Heavy is the task for British Prime Minister Theresa May of the Conservative Party. She is trying to helm Brexit, a June 23, 2016, referendum that voters approved for the U.K. to exit the 28-member European Union, an economic and political partnership.

"The draft was the best that could be negotiated," May said of the brokered exit agreement struck with the EU.

Dissidents disagreed with her assessment of the draft, which is hundreds of pages long, including many in her own party.

This disagreement exceeded rhetoric. In fact, subsequent political developments cast no small measure of uncertainty over May’s office and Brexit. No sooner than she presented a draft agreement of Brexit with the EU than two ministers in her cabinet quit. Why? Consider this.

The Daily Beast is reporting that May’s draft agreement obliges the U.K. to "pay at least £39bn to the EU to cover its financial obligations, introduce a 21-month 'transition period' after Brexit which would keep the U.K. aligned with EU rules." Further, the draft calls for Northern Ireland to forge "a deeper relationship with the EU than the rest of Britain to avoid a hard border with the Republic of Ireland."

Meanwhile, political uncertainty grew with additional ministers’ resignation over Brexit’s fate. That move roiled currency markets.

All things equal, a decline in the value of Britain’s national currency makes the price of its exports fall. That is good news for certain economic interests. For example, British exporters could benefit from such a change.

Back to U.K. politics, which is a part of — not apart from — economics.

According to Scottish National Party lawmaker Ian Blackford, "With ministers falling like dominoes, it's clear the prime minister lacks the confidence of her cabinet — and has no hope of commanding a majority in Parliament for her bad Brexit deal."

Will her ability to helm parliamentary approval for Brexit surmount such opposition? Perhaps May could benefit with the help of President Trump, according to Tom Rogan of the Washington Examiner. The president’s penchant for volatile statements on and off Twitter, however, can polarize allies and foes alike.

"Ultimately, Trump has the opportunity here to support America's closest ally at a moment of its greatest need," according to Rogan. "For reasons of history and alliance, he should do so." Easy to say and not so easily done. Here is a part of the reason why.

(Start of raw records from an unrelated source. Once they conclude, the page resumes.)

Computed values

compound	space group	system	experiment	method	remark	surface energy [J/m^2]
Sc$_{3}$RuAl$_{3}$Sn$_{2}$ intermetallic	P-62m, hexagonal	(10-10) facet, t$_{film}$ = 6.0 Å	-	vdW-DF-cx	doubtful: it includes the strain energy of another functional's geometry	1.41
β-boron oxide (0 1 0)	Cmc2$_{1}$, orthorhombic	t$_{film}$ = 9.2 Å	B2O3 (phase not stated): mean surface energy = 0.096 J/m² (solid)	PET-OMAD-S (machine-learned potential)	-	0.64
Sc$_{2}$AsTe (11-20)	P6$_{3}$/mmc, hexagonal	t$_{film}$ = 5.9 Å	-	PET-MAD-S 1.6 (machine-learned potential)	-	1.12
Fe3Ni	R-3m	(0001) surface, 5.7 Å film	-	r²SCAN+rVV10	-	2.95
TiNiSi-type CoMnGe (0 1 0)	-	t$_{film}$ = 3.7 Å	-	HSE06	doubtful: it includes the strain energy of another functional's geometry	0.93
Ag$_{7}$Cu$_{3}$ intermetallic	P4/mmm, tetragonal	(1 1 0) facet, t$_{film}$ = 8.1 Å	-	HISS	doubtful: it includes the strain energy of another functional's geometry	0.99
Sc$_{4}$Rh$_{2}$Ga intermetallic	R-3m, rhombohedral	(0001) facet, t$_{film}$ = 14.5 Å	-	PBEsol	-	1.12
ZrMoSi	Pnma	(001) surface, 4.1 Å film	-	MACE-MPA-0 (machine-learned potential)	-	2.37
PdAu2Zn6	C2/m	(100) surface, 12.5 Å film	-	PBEsol	-	1.34
CoSr$_{3}$C$_{3}$N$_{3}$ (0001)	P6$_{3}$/m, hexagonal	t$_{film}$ = 5.3 Å	-	r²SCAN+rVV10	-	0.78
strontium silver telluride SrAg$_{2}$Te$_{2}$	P-3m1, trigonal	(10-11) facet, t$_{film}$ = 10.6 Å	-	PET-OMat-S (machine-learned potential)	-	0.15
CsCl-type NpAs	Pm-3m	(110) surface, 12.1 Å film	-	MS-PBEl	doubtful: it includes the strain energy of another functional's geometry	0.92
TaRb$_{3}$Se$_{2}$Po$_{2}$ (1 1 0)	Fmm2, orthorhombic	t$_{film}$ = 17.0 Å	-	LDA	-	0.25
In$_{2}$GeSTe$_{2}$ (1 1 0)	I4mm, tetragonal	t$_{film}$ = 11.8 Å	-	LDA	doubtful: it includes the strain energy of another functional's geometry	0.34
TaSn$_{2}$ intermetallic	P6$_{4}$22, hexagonal	(0001) facet, t$_{film}$ = 9.8 Å	-	r²SCAN	-	1.32
sodium tin selenide Na$_{4}$SnSe$_{4}$	P-42$_{1}$c, tetragonal	(0 0 1) facet, t$_{film}$ = 14.5 Å	-	SCAN	doubtful: it includes the strain energy of another functional's geometry	0.37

If Trump charts that course of backing May’s Brexit deal, he would appear to weaken his nationalist sentiment stated ardently to supporters prior to the recent midterm elections in which the GOP retained Senate control but Democrats took the reins in the House. Shortly before the Nov. 6 vote, the president contrasted nationalism with globalism, with the latter a wrong-headed approach fashionable with Democrats who are unconcerned with the lives of Americans.

Politics makes strange bedfellows on both sides of the Atlantic, perhaps now more than in recent memory. Meanwhile, May’s Brexit deal, with or without Trump’s approval, is lurching forward.